According to the text on the Allied advance through Europe in 1944, which three ports stayed in German hands until the end of the war?

EXTRACTED TEXT ::
================================
Shortly after D day the Germans launched their pilotless aircraft of V1’s on London which destroyed some 25,000 houses and killed 6184 people. However the British soon found how to destroy the rockets and by August 1944 they were destroying some 80 per cent of V1’s aimed at London. In September the V2’s rockets started, they came without warning and no defence could be found; however the Allies overran most of the launching sites before the danger got so great that London was evacuated. Even so these rockets killed over 2000 people.
The Breakout into Europe
Once the allies had landed the Breakout occurred with Montgomery moving south from Caen from 18th July and on the 25th of that month the Americans advanced from Saint-Lo with their tanks reaching Avranches on 1st August. Patton stormed through France with open roads for its tanks and little opposition. The only major points of failure were the ports at Lorient, Saint –Nazaire and La Rochelle that remained in German hands until the end of the war. Rather than retreat as the German general Kluge wished to do, Hitler ordered his forces to mount an offensive against the allies with their superior fighting force. The supremacy of the Allied forces showed and it was all the German troops could do to find their way back home to Germany.
Operation Anvil -1944
On 15th August 1944 Operation Anvil took place with some 50,000 men and machinery landing in southern France. With little opposition the forces marched up through France whilst Hitler moved his troops to the Rhine
Relief of Paris
The original intention had been to bypass Paris and leave it under German control, but on 15th August the people of Paris took control with strikes by the metro workers and the police. Paris was ordered to be destroyed by Hitler but its governor Von Choltitz disobeyed him and the Resistance forces, although ill armed, tried to take Paris. The Allies sent a Free French armoured division to Paris on 25th August and General De Gaulle became president. In a brief time of disorder the Resistance executed some 10,000 collaborators but by October the authority of the state had been reasserted, with the Resistance either disarmed or subsumed into the regular army.
The onward roll of the Allied Armies
During August the Allied army’s rolled forward liberating most of France and Belgium and on 1st September General Eisenhower took over the command of the combined land forces from General Montgomery. However by the start of September the allied advance had slowed, they were experiencing the problems that the Germans had suffered in Russia, long supply lines whilst for the Germans their lines were the shortest they had been for some years.
The British had taken the Dutch port of Antwerp but had failed to clear the approaches to the port. They proposed to take three bridges over the Rhine of which two were taken by Para troopers. The most northerly target was at Arnhem and they failed, with many of the paratroopers landing eight miles away from the target thus giving the Germans advance warning. To make matters worse two German divisions were resting in the area and the British could not break through; some did escape but many were taken prisoner. The area was not cleared for three months by when the Americans had taken Aachenm and Metz with the British taking Strasbourg- all of France except for a few odd pockets had been liberated.
================================
COLLECTED MATERIAL ::

had no case like this one, with such a species on this sort of substrate, so these values' errors may be larger. A transition metal's own line in a compound is less sure: r²SCAN missed 6 measured shifts of Ti, Cr, Fe and Co between gases by 0.45 eV on average, or 18% (HSE06 by 0.30 eV). The scale of Ta, Zn, Ga and In is set in a metallic crystal, and carries over to other materials less well. On such scales r²SCAN's binding energies of gases were off from measurements by -0.1 to +0.1 eV for Sn, -1.2 to -0.3 eV for Ti, -1.1 to -0.3 eV for Cr, +0.3 to +0.4 eV for Fe and +0.2 to +0.9 eV for Co (at most 0.3%), and no other element was tested. A distance between such a line and another element's has that error too, and shifts between like compounds should be surer. In the tests by which we chose the PAW files, r²SCAN's shifts between molecules differed on average from those of all-electron PySCF, whose whole core relaxes, by 0.17 eV for Ta (6%; 3 molecules; 0.09 eV in the final-state part alone), 0.04 eV for N (1%; 8 molecules; 0.03 eV in the final-state part alone), 0.06 eV for C (1%; 10 molecules; 0.03 eV in the final-state part alone), 0.17 eV for Zn (7%; 3 molecules; 0.28 eV in the final-state part alone), 0.09 eV for O (6%; 8 molecules; 0.04 eV in the final-state part alone), 0.08 eV for Ga (4%; 4 molecules; 0.27 eV in the final-state part alone) and 0.10 eV for In (5%; 3 molecules; 0.04 eV in the final-state part alone). In tests on a few insulators and semiconductors, a line moved by 0.03 eV on average and 0.16 at most with the holes twice as far apart, at the same coverage (21 holes, in PBEsol); by 0.03 eV on average and 0.10 at most with a thicker slab (9 holes, in PBEsol); by 0.01 eV on average and 0.08 at most with a finer k-mesh (15 holes, in PBEsol); by 0.03 eV on average and 0.13 at most with a cutoff of 600 eV and exact projectors (9 holes, in r²SCAN). Between our thin slabs of one compound, the distance of the substrate's own lines from each other varies by up to about 0.4 eV (0.7 in SrTiO₃). No shift of a surface species from a free molecule was checked against measurements, and such a one also has the error of the face's vacuum level. The lines are for this coverage, and include the field of the species in the other cells. In three PBEsol tests outside metals, a quarter of the coverage moved a line by 0.14 to 0.37 eV, or 14 to 27% of the species' change to the vacuum level. A line also depends on its structure: bonds 0.02 Å shorter moved one molecule's Hf 4f by 0.22 eV.", "doubts_on_the_structure": ["It counts as whole, but has 2 Ta–N bonds stretched by over 18%, and so has gone part of the way to a reaction."], "substrate": {"about": "Its own lines are of a hole on one atom near the clean slab's middle, which is only 5 Å under its outermost atoms, moved by their initial-state shifts to the mean of that element's atoms there.", "binding_energy_eV": {"In 3d5/2": {"r²SCAN": 450.38, "HSE06": 450.5, "PBEsol": 450.19}, "Ga 2p3/2": {"r²SCAN": 1123.01, "HSE06": 1123.15, "PBEsol": 1122.76}, "Zn 2p3/2": {"r²SCAN": 1027.16, "HSE06": 1027.3, "PBEsol": 1027.0}, "O 1s": {"r²SCAN": 536.04, "HSE06": 536.05, "PBEsol": 536.09}}, "standard_deviation_of_those_atoms'_levels_in_r²SCAN_eV": {"In": 0.25, "Ga": 0.2, "Zn": 0.23, "O": 0.27}, "electronic_permittivity_in_the_slab's_middle_in_r²SCAN": 4.2, "change_of_the_vacuum_level_from_the_clean_face's_in_r²SCAN_eV": -1.31}, "lines": [{"line": "Ta 4f7/2", "atom": "Ta1", "which_is": "Ta in Ta(NMe2)5, bonded to 5 N, and to O of the surface", "atoms_like_it_with_itself": 1, "bond_lengths_ang": {"N": [2.0, 2.03, 2.03, 2.42, 2.48], "surface O": [1.92]}, "height_over_the_clean_face's_outermost_heavy_atom_ang": 1.5, "binding_energy_eV": {"r²SCAN": 30.67, "HSE06": 30.69, "PBEsol": 30.11}, "shifts": [{"from": "free Ta(NMe2)5's Ta bonded to 5 N", "eV": {"r²SCAN": 1.29, "HSE06": 1.35, "PBEsol": 1.22}, "initial-state_part_in_r²SCAN_eV": 2.08, "final-state_part_in_r²SCAN_eV": -0.79}], "in_r²SCAN": {"bader_charge_without_and_with_the_hole_e": [2.64, 2.38], "species'_gain_of_bader_electrons_with_the_hole": 0.3, "correction_for_the_hole's_images_already_included_eV": 3.21}}, {"line": "N 1s", "atom": "N2", "which_is": "N in Ta(NMe2)5, bonded to 2 C and Ta, and to Ga of the surface", "atoms_like_it_with_itself": 1, "bond_lengths_ang": {"C": [1.49, 1.49], "Ta": [2.48], "surface Ga": [1.91]}, "height_over_the_clean_face's_outermost_heavy_atom_ang": -0.2, "binding_energy_eV": {"r²SCAN": 404.2, "HSE06": 404.32, "PBEsol": 404.29}, "shifts": [{"from": "free Ta(NMe2)5's N bonded to 2 C and Ta (the one at 403.32 eV in r²SCAN, 1.45, 1.45 and 1.98 Å from its heavy neighbours)", "eV": {"r²SCAN": 0.87, "HSE06": 0.94, "PBEsol": 0.84}, "initial-state_part_in_r²SCAN_eV": 1.85, "final-state_part_in_r²SCAN_eV": -0.98}], "in_r²SCAN": {"bader_charge_without_and_with_the_hole_e": [-1.24, -1.18], "species'_gain_of_bader_electrons_with_the_hole": 0.26, "correction_for_the_hole's_images_already_included_eV": 3.0}}, {"line": "C 1s", "atom": "C3", "which_is": "C in Ta(NMe2)5, bonded to 3 H and N", "atoms_like_it_with_itself": 10, "bond_lengths_ang": {"H": [1.09, 1.1, 1.1], "N": [1.45]}, "height_over_the_clean_face's_outermost_heavy_atom_ang": 2.8, "binding_energy_eV": {"r²SCAN": 291.19, "HSE06": 291.23, "PBEsol": 291.13}, "shifts": [{"from": "free Ta(NMe2)5's C bonded to 3 H and N", "eV": {"r²SCAN": 0.59, "HSE06": 0.62, "PBEsol": 0.56}, "initial-state_part_in_r²SCAN_eV": 1.4, "final-state_part_in_r²SCAN_eV": -0.81}], "in_r²SCAN": {"bader_charge_without_and_with_the_hole_e": [0.36, -0.75], "species'_gain_of_bader_electrons_with_the_hole": 0.14, "range_of_the_like_atoms'_initial-state_shifts_from_this_one_eV": [-0.34, 0.2], "correction_for_the_hole's_images_already_included_eV": 3.29}}, {"line": "N 1s", "atom": "N4", "which_is": "N in Ta(NMe2)5, bonded to 2 C and Ta, and to Zn of the surface", "atoms_like_it_with_itself": 1, "bond_lengths_ang": {"C": [1.47, 1.48], "Ta": [2.42], "surface Zn": [1.99]}, "height_over_the_clean_face's_outermost_heavy_atom_ang": 0.5, "binding_energy_eV": {"r²SCAN": 403.69, "HSE06": 403.78, "PBEsol": 403.82}, "shifts": [{"from": "free Ta(NMe2)5's N bonded to 2 C and Ta (the one at 402.74 eV in r²SCAN, 1.44, 1.45 and 2.03 Å from its heavy neighbours)", "eV": {"r²SCAN": 0.95, "HSE06": 0.98, "PBEsol": 0.9}, "initial-state_part_in_r²SCAN_eV": 1.94, "final-state_part_in_r²SCAN_eV": -0.99}], "in_r²SCAN": {"bader_charge_without_and_with_the_hole_e": [-1.24, -1.18], "species'_gain_of_bader_electrons_with_the_hole": 0.24, "correction_for_the_hole's_images_already_included_eV": 3.05}}, {"line": "N 1s", "atom": "N5", "which_is": "N in Ta(NMe2)5, bonded to 2 C and Ta", "atoms_like_it_with_itself": 3, "bond_lengths_ang": {"C": [1.45, 1.46], "Ta": [2.03]}, "height_over_the_clean_face's_outermost_heavy_atom_ang": 1.9, "binding_energy_eV": {"r²SCAN": 403.49, "HSE06": 403.54, "PBEsol": 403.63}, "shifts": [{"from": "free Ta(NMe2)5's N bonded to 2 C and Ta (the one at 402.81 eV in r²SCAN, 1.45, 1.45 and 2.04 Å from its heavy neighbours)", "eV": {"r²SCAN": 0.68, "HSE06": 0.68, "PBEsol": 0.64}, "initial-state_part_in_r²SCAN_eV": 1.59, "final-state_part_in_r²SCAN_eV": -0.91}], "in_r²SCAN": {"bader_charge_without_and_with_the_hole_e": [-1.25, -1.19], "species'_gain_of_bader_electrons_with_the_hole": 0.21, "range_of_the_like_atoms'_initial-state_shifts_from_this_one_eV": [-0.14, 0.15], "correction_for_the_hole's_images_already_included_eV": 3.2}}, {"line": "Zn 2p3/2", "atom": "Zn6", "which_is": "surface Zn bonded to 3 O, and to N of the species", "atoms_like_it_with_itself": 1, "bond_lengths_ang": {"O": [1.95, 1.96, 2.12], "species N": [1.99]}, "height_over_the_clean_face's_outermost_heavy_atom_ang": -1.4, "binding_energy_eV": {"r²SCAN": 1026.86, "HSE06": 1026.98, "PBEsol": 1026.73}, "shifts": [{"from": "the substrate's own line", "eV": {"r²SCAN": -0.29, "HSE06": -0.32, "PBEsol": -0.26}, "initial-state_part_in_r²SCAN_eV": -0.14, "final-state_part_in_r²SCAN_eV": -0.15}], "in_r²SCAN": {"bader_charge_without_and_with_the_hole_e": [1.25, 1.82], "correction_for_the_hole's_images_already_included_eV": 2.9}}, {"line": "O 1s", "atom": "O7", "which_is": "surface O bonded to Ga, and to Ta of the species", "atoms_like_it_with_itself": 1, "bond_lengths_ang": {"Ga": [1.81], "species Ta": [1.92]}, "height_over_the_clean_face's_outermost_heavy_atom_ang": 0.4, "binding_energy_eV": {"r²SCAN": 535.88, "HSE06": 535.87, "PBEsol": 535.97}, "shifts": [{"from": "the substrate's own line", "eV": {"r²SCAN": -0.16, "HSE06": -0.17, "PBEsol": -0.11}, "initial-state_part_in_r²SCAN_eV": -0.21, "final-state_part_in_r²SCAN_eV": 0.05}], "in_r²SCAN": {"bader_charge_without_and_with_the_hole_e": [-1.22, -0.74], "correction_for_the_hole's_images_already_included_eV": 3.07}}, {"line": "Ga 2p3/2", "atom": "Ga8", "which_is": "surface Ga bonded to 3 O, and to N of the species", "atoms_like_it_with_itself": 1, "bond_lengths_ang": {"O": [1.81, 1.86, 1.87], "species N": [1.91]}, "height_over_the_clean_face's_outermost_heavy_atom_ang": -1.9, "binding_energy_eV": {"r²SCAN": 1122.82, "HSE06": 1122.93, "PBEsol": 1122.58}, "shifts": [{"from": "the substrate's own line", "eV": {"r²SCAN": -0.19, "HSE06": -0.22, "PBEsol": -0.18}, "initial-state_part_in_r²SCAN_eV": -0.14, "final-state_part_in_r²SCAN_eV": -0.05}], "in_r²SCAN": {"bader_charge_without_and_with_the_hole_e": [1.79, 2.15], "correction_for_the_hole's_images_already_included_eV": 2.88}}], "agreement_of_the_functionals": {"shifts_whose_sign_they_agree_on": 8, "shifts_whose_sign_they_disagree_on": 0, "their_mean_span": "0.07 eV, or 11% of the shifts' mean size"}, "clean_face's_top_atoms'_binding_energies_in_r²SCAN_eV": ["Ga bonded to 4 O, 2.5 Å deep: 1122.68", "Ga bonded to 4 O, 1.2 Å deep: 1123.17", "Zn bonded to 3 O, 3.0 Å deep: 1027.48", "Zn bonded to 3 O, 1.9 Å deep: 1028.13", "O bonded to Ga and In, 0.0 Å deep: 535.19", "O bonded to 2 Ga and Zn, 3.1 Å deep: 536.43", "O bonded to Zn and 2 Ga, 0.9 Å deep: 537.14", "O bonded to Ga, Zn and In, 2.0 Å deep: 536.06", "O bonded to Ga, Zn and In, 2.1 Å deep: 536.50", "O bonded to 3 Ga, 2.8 Å deep: 535.98", "O bonded to 3 Ga, 1.5 Å deep: 537.15", "O bonded to 2 Ga, 0.4 Å deep: 535.70"], "structure": {"about": "In Å, with z along the outward normal. The atoms with lines are numbered, and the rest of the species and the slab's nearest atoms follow.", "cell_ang": [[10.829, 0.0, 0.0], [0.318, 10.751, 0.0], [0.0, 0.0, 27.0]], "atoms": ["Ta1 0.00 0.00 0.00", "N2 -1.79 -0.07 -1.71", "C3 2.22 -1.74 1.29", "N4 1.49 -9.55 -1.07", "N5 -0.98 -8.87 0.37", "Zn6 1.25 -9.06 -2.99", "O7 0.47 -1.47 -1.14", "Ga8 -0.99 -0.03 -3.44", "C 2.70 -10.37 -0.94", "C 1.85 -8.28 -0.40", "H 3.54 -9.96 -1.52", "H 3.03 -10.39 0.10", "H 2.51 -11.41 -1.23", "H 1.94 -8.44 0.68", "H 1.13 -7.50 -0.58", "H 2.81 -7.91 -0.77", "N 1.38 -0.55 1.34", "C 1.43 0.03 2.66", "H 3.27 -1.49 1.49", "H 2.16 -2.23 0.33", "H 1.91 -2.46 2.07", "H 0.95 1.01 2.69", "H 2.47 0.17 2.98", "H 0.94 -0.62 3.40", "C -1.30 -8.40 1.72", "C -1.20 -7.76 -0.55", "H -1.32 -9.22 2.43", "H -2.28 -7.91 1.73", "H -0.57 -7.66 2.06", "H -2.26 -7.48 -0.58", "H -0.89 -8.01 -1.56", "H -0.66 -6.87 -0.23", "C -2.47 -1.38 -1.56", "C -2.85 0.98 -1.72", "H -1.74 -2.17 -1.42", "H -3.11 -1.62 -2.42", "H -3.12 -1.36 -0.68", "H -3.14 1.24 -0.70", "H -2.49 1.89 -2.20", "H -3.74 0.63 -2.24", "C -2.71 -0.27 1.62", "N -1.42 -0.78 1.21", "C -1.24 -2.12 1.75", "H -2.89 0.72 1.22", "H -3.53 -0.92 1.30", "H -2.78 -0.22 2.72", "H -1.27 -2.12 2.85", "H -2.04 -2.79 1.40", "H -0.30 -2.55 1.42", "O -0.18 1.54 -3.87", "Ga 0.91 -2.38 -2.64", "O -2.08 -0.56 -4.84", "O 0.16 -1.41 -3.97", "O 1.60 -7.21 -3.48", "O 2.86 0.39 -4.05", "O 5.57 -0.44 -3.28", "O 2.77 -2.44 -2.63", "Zn 3.88 -1.15 -3.24", "Zn -3.95 -0.60 -4.66", "Zn 4.83 1.21 -3.92", "O -7.25 -5.34 -1.50", "Ga -0.76 -1.61 -5.73", "O -3.87 -5.90 -2.42", "O -1.28 -6.25 -3.93", "O -3.45 -7.48 -5.01", "Ga 2.35 0.17 -5.81", "In 2.83 -7.11 -5.23", "O 1.03 -4.26 -2.93", "In -5.82 -6.16 -2.65", "O 4.73 3.06 -3.88", "In -1.03 2.83 -5.28", "Ga 0.47 -5.79 -3.81", "Ga -3.11 -5.89 -4.04"]}, "run_times": ["the ground state of a slab in VASP, in PBEsol and then r²SCAN and then HSE06, with its answer to a field (139 atoms): 3,002 s on 16 vCPUs (AMD EPYC).", "a core hole of a slab in VASP, in PBEsol and then r²SCAN and then HSE06, 8 runs (139 atoms): 908 to 1,661 s each on 16 vCPUs (AMD EPYC, Intel Xeon)."]}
================================
ANSWER SPACE :: Lorient, Saint-Nazaire and La Rochelle.